AI could reproduce same gendered hierarchy it appears to disrupt
Digital assistants have often been feminized in voice, design, and social expectation. Users are encouraged to issue commands to compliant, always-available systems that anticipate needs, smooth friction, and never push back. This design logic echoes older patterns of gendered service.
Technology does not enter an empty workplace. It enters organizations already shaped by unequal expectations. Women may be judged more harshly for using AI assistance than men. A male executive using AI may be seen as efficient and strategic. A woman leader using the same tool may be perceived as less capable, less original, or less personally attentive. The same act of delegation can carry different reputational costs.
The authors also highlight a crucial labor-market trade-off. AI may reduce invisible labor for some women in leadership while increasing insecurity for others. Administrative and clerical jobs, many of them held by women, are among the roles most exposed to automation. A gender-aware AI strategy cannot celebrate productivity gains for senior professionals while ignoring risks for support workers.
In many economies, clerical, coordination, and administrative roles provide stable employment pathways for women. If AI adoption cuts these jobs without reskilling, redeployment, or social protection, the technology could deepen gendered economic vulnerability.
Expectation creep is another risk. If AI makes it faster to produce reports, emails, summaries, and presentations, organizations may simply demand more output. Productivity tools can intensify work rather than reduce it. In that scenario, AI does not liberate workers from invisible labor; it accelerates the pace at which invisible labor is expected.
The policy challenge
Generative AI should not be treated as a private shortcut or secret advantage. Organizations need explicit rules about where AI assistance is appropriate, how outputs should be reviewed, what tasks should remain human-led, and how AI use will be evaluated.
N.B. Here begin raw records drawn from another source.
Calculated properties

Calculations on Ba2RhPt3Ga4 [P-4m2] with DFT-r2SCAN yield a shear modulus μ of 31.9 GPa, an E of 85.8 GPa, a Poisson's ratio σ of 0.34, a mass per unit volume of 9.97 g/cc, a modulus of hydrostatic compression of 90.3 GPa and an elastic anisotropy (universal index) of 0.33.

HSE run on Na3Ag2AuF6 in C2/m, -1.6% biaxial strain in the (001) plane finished: computed direct gap E_g,dir = 3.395 eV
HSE run on MgSc2GeN4 in I-42m finished: computed direct gap E_g,dir = 4.355 eV
HLE16 run on Na3HF2 in Immm, +1.6% uniaxial strain parallel to [001] finished: computed direct gap E_g,dir = 7.166 eV
MVS run on LuGa2N3 in Imm2, lattice parameters set to LuAl2N3 values finished: computed direct gap E_g,dir = 2.622 eV
r2SCAN+D4 run on γ-InSe, -3% (0001) biaxial strain, out-of-plane dimension fixed finished: computed direct gap E_g,dir = 1.304 eV [experimental value: unstrained InSe (rhombohedral, R3m): smallest direct gap = 1.35 eV]
OFR2 run on Cd2HgZn3S6 in P3m1, -1% (10-10) biaxial strain finished: computed direct gap E_g,dir = 0.922 eV
HSE run on ScAl3N4 in P3m1 finished: computed direct gap E_g,dir = 4.336 eV
GLLB-SC run on GaAl2As3 in I-4m2, +2.4% (110) biaxial strain finished: computed direct gap E_g,dir = 1.875 eV
GAM run on BaSr5SO3Te2 in Cm finished: computed direct gap E_g,dir = 1.419 eV
SCAN run on BeZn2Se2Te in P3m1 finished: computed direct gap E_g,dir = 1.779 eV
GW (G0W0@HSE06) run on Sr5Se4Te in Immm finished: computed direct gap E_g,dir = 3.614 eV
HSE run on Ruddlesden–Popper Sr3Ti2O7 in I4/mmm finished: computed direct gap E_g,dir = 3.765 eV
r2SCAN+D3(BJ) run on CaN6 in Fddd, on the lattice of SrN6 finished: computed direct gap E_g,dir = 3.835 eV
optB86b-vdW run on HgAt2 in P42/nmc finished: computed direct gap E_g,dir = 0.213 eV
r²SCAN run on ScAlO3 in R-3 finished: computed direct gap E_g,dir = 5.088 eV
DFT-LDA run on Pb4S3Se in Pmmn finished: computed direct gap E_g,dir = 1.124 eV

| Formula | Symmetry | Case | Method | Longest distance from Hg to its first shell of neighbours [Å] | Mean transverse strain [%] |
|---|---|---|---|---|---|
| Cu4Hg2SiGeS8 | No. 6 | -1% uniaxial strain along [100] | HSE06 | 2.588 | 0.258 |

AI policy should include labor-market safeguards, gender-impact assessments, worker protections, digital-skills programs, and accountability standards. AI strategies should not focus only on innovation and competitiveness; they should also address job quality, inclusion, bias, and the distribution of productivity gains.
Employers should identify routine tasks suitable for AI support, train workers to supervise AI outputs, and ensure that AI-assisted work is not stigmatized. They should also monitor whether AI changes the allocation of non-promotable tasks such as note-taking, internal coordination, mentoring, and committee work.
For international organizations and development agencies, the paper points toward a more inclusive digital transformation agenda. AI capacity-building should target women professionals, women-led enterprises, public-sector workers, educators, health administrators, and civil society leaders. However, it should also support workers whose roles may be disrupted by automation.
As for researchers, the paper notes that more empirical work is needed on whether AI actually reduces workload, who benefits most, whether women face an AI-use penalty, and how AI affects promotion, burnout, job security, and workplace evaluation. More research is also needed outside Western professional settings, particularly in multilingual, low-resource, and public-sector environments.
It is important to mention that the paper is not an empirical study. It does not present original survey data, field experiments, or workplace measurements. Its contribution is conceptual and analytical. The paper shifts the AI debate from tools to power. It asks who has historically received support, who has provided it, who is allowed to delegate, and who pays the price when labor becomes invisible.